> [INSTRUCTIONS TO FOLLOW]: Determine how many lines in the listing hold "Fermi" and give only that number.

> [PROVIDED RECORDS]:
First-principles data

MACE-MPA-0 (machine-learned potential) run on In2GaAlO6 (space group P-6m2), [0001] axis strained uniaxially by +1% finished: volume per atom = 11.7 Å³/atom
PBE run on Na3Cu5O4 (space group Cm), -0.8% biaxial strain in the (001) plane finished: volume per atom = 14.3 Å³/atom
PET-MAD-S 1.6 (machine-learned potential) run on KNaI2 (space group R-3m) finished: volume per atom = 38.3 Å³/atom
PBE run on In2AlAs3 (space group P3m1), [11-20] axis strained uniaxially by -1.2% finished: volume per atom = 27.5 Å³/atom
PET-MAD-S 1.6 (machine-learned potential) run on Bi4Ti3O12 (space group C2/m), at 4 GPa finished: volume per atom = 12.4 Å³/atom [experimental value: Bi4Ti3O12 (Fmmm) at ambient pressure: volume 12.97 Å³/atom (diffraction)]
r2SCAN run on BaPb3 (space group R-3m), biaxial ε∥ = -2.25%, (0001) plane finished: volume per atom = 33.2 Å³/atom
CHGNet 0.3.0+D3(BJ) (machine-learned potential) run on LaBiAl2O6 (space group R32) finished: volume per atom = 10.9 Å³/atom
PBE+D3 run on Sn2SSe3 (space group P-3m1), -1% biaxial strain in the (0001) plane finished: volume per atom = 25.7 Å³/atom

Computed values

When a full inhibitor layer of 1,2,4-triazole (bound by triazole + OH* → C2H2N3* + H2O) on amorphous HfO2 with 6.7 OH per nm² (1.19 nm² cell, 4.2 molecules per nm²) is calculated with r2SCAN+rVV10 (remark: one patch of a glass that a learned potential made), the mean d_N-Hf at the adsorbate-surface interface is 2.35 angstrom, the Bader charge of the largest adsorbed moiety of a molecule, averaged over the molecules is -0.71 e and the Δμ_z of the cell relative to the uninhibited surface, with z along the outward normal and positive meaning positive end outward is -0.73 e Å.
We ran r2SCAN+rVV10 on a single Al atom on unsupported monolayer hexagonal BN with one B vacancy at 6% equibiaxial tensile strain (where the adatom comes to rest) (remark: this method missed its lab check) and found that its distance from the sheet's mid-plane is 0.00 angstrom.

monoclinic Pt4GeSi3 (space group Pm), +0.5% biaxial strain in the (010) plane by PW91 -> density of states within about 0.2 eV of the Fermi level 0.234 states/eV per atom
orthorhombic PdCdSi (space group Fmmm), at 4.5 GPa by PBEsol -> lattice constant a 5.408 Å, lattice constant b 7.823 Å, lattice constant c 9.141 Å, density 8.482 g/cm³, mean distance to the nearest neighbour 2.610 Å, shortest distance from Pd to its first shell of neighbours 2.570 Å
monoclinic TiCl4 (space group P2/c) by r²SCAN+D3(BJ) -> calculated band gap 2.71 eV
trigonal Ga2AlN2P (space group P3m1) by WC -> calculated band gap 0.00 eV
orthorhombic HfZrTi2O8 (space group C222) by PET-OMat-S (machine-learned potential) -> volume 13.0 Å³/atom
rocksalt MgS (space group Fm-3m) by WC -> hole mass (harmonic mean over directions) 0.488 m_e
rhombohedral Hf2Si3CGe4 (space group R3m) by r2SCAN (remark: doubtful: it includes the strain energy of another functional's geometry) -> formation energy 0.30 eV/atom
orthorhombic FeTeSe (space group Pmn21), +2% biaxial strain in the (001) plane, other dimensions held by PET-OMat-S (machine-learned potential) -> energy relative to the unstrained cell 12.48 meV/atom, mean in-plane stress, positive in tension 5.060 GPa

First-principles data

When ReNi2Os (No. 63) is calculated with r2SCAN meta-GGA, the volume is 12.4 Å³ per atom.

{"formula": "1T-PdTe2", "case": "+3.38% shear deformation between [1-100] and [0001]", "xc": "DFT-PBEsol", "average DOS within approximately ±0.2 eV of the Fermi level [states/eV per atom]": 0.477, "E(ε) − E(0) [meV per atom]": 1.801, "shearing stress (τ) [GPa]": 0.801}
{"formula": "Zr2TaCo2Si3", "sg": "Cmc21", "xc": "DFT-r2SCAN", "remark": "doubtful: it includes the strain energy of another functional's geometry", "heat of formation [eV/atom]": -0.8}
{"formula": "L10 FeNi", "sg": "P4/mmm", "xc": "PET-OMat-S (machine-learned potential)", "volume per atom [A^3/atom]": 11, "measured": "volume = 11.49 Å³/atom (diffraction)"}
{"formula": "Mg2NiCd2Zn", "sg": "F222", "case": "+2% axial strain in the [100] direction", "xc": "DFT-PBEsol", "volume per atom [A^3/atom]": 18}
{"formula": "HfMoCo2Si2", "sg": "Pmc21", "xc": "DFT-PBE", "volume per atom [A^3/atom]": 13}
{"formula": "Cs2CdSeSO6", "sg": "R3m", "xc": "LAK", "theoretical direct gap E_g,dir [eV]": 3.978}
{"formula": "ordered CdS0.25Se0.5Te0.25", "sg": "Pm", "case": "-2% (001) biaxial strain", "xc": "DFT-PBEsol", "E(ε) − E(0) [meV per atom]": 5.331, "avg. in-plane stress (+ = tension) [GPa]": -1.362}
{"formula": "ordered W0.25Mo0.75Se0.5Te1.5", "sg": "P3m1", "case": "-2.4% (0001) biaxial strain", "xc": "r2SCAN+rVV10", "electron effective mass m* [m₀]": 0.70}
{"formula": "TiSiO4", "sg": "Cmmm", "case": "+2% (001) biaxial strain", "xc": "DFT-PBEsol", "E(ε) − E(0) [meV per atom]": 9.135, "avg. in-plane stress (+ = tension) [GPa]": 8.087}
{"formula": "ZrSiTe", "sg": "P4/nmm", "case": "+1% (100) biaxial strain", "xc": "DFT (LDA)", "remark": "without LO-TO splitting", "highest optical phonon frequency at Γ [1/cm]": 337}
{"formula": "ordered Ba0.5Ca0.5HfO3", "sg": "Pm", "case": "+0.75% axial strain in the [010] direction", "xc": "DFT-PBEsol", "E(ε) − E(0) [meV per atom]": 0.526, "σ (uniaxial, tension positive) [GPa]": 1.621}
{"formula": "ordered Mg2HfSi0.5Ge0.5N4", "sg": "P1", "xc": "SevenNet-l3i5 (machine-learned potential)", "volume per atom [A^3/atom]": 13}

> [RESPONSE]: 2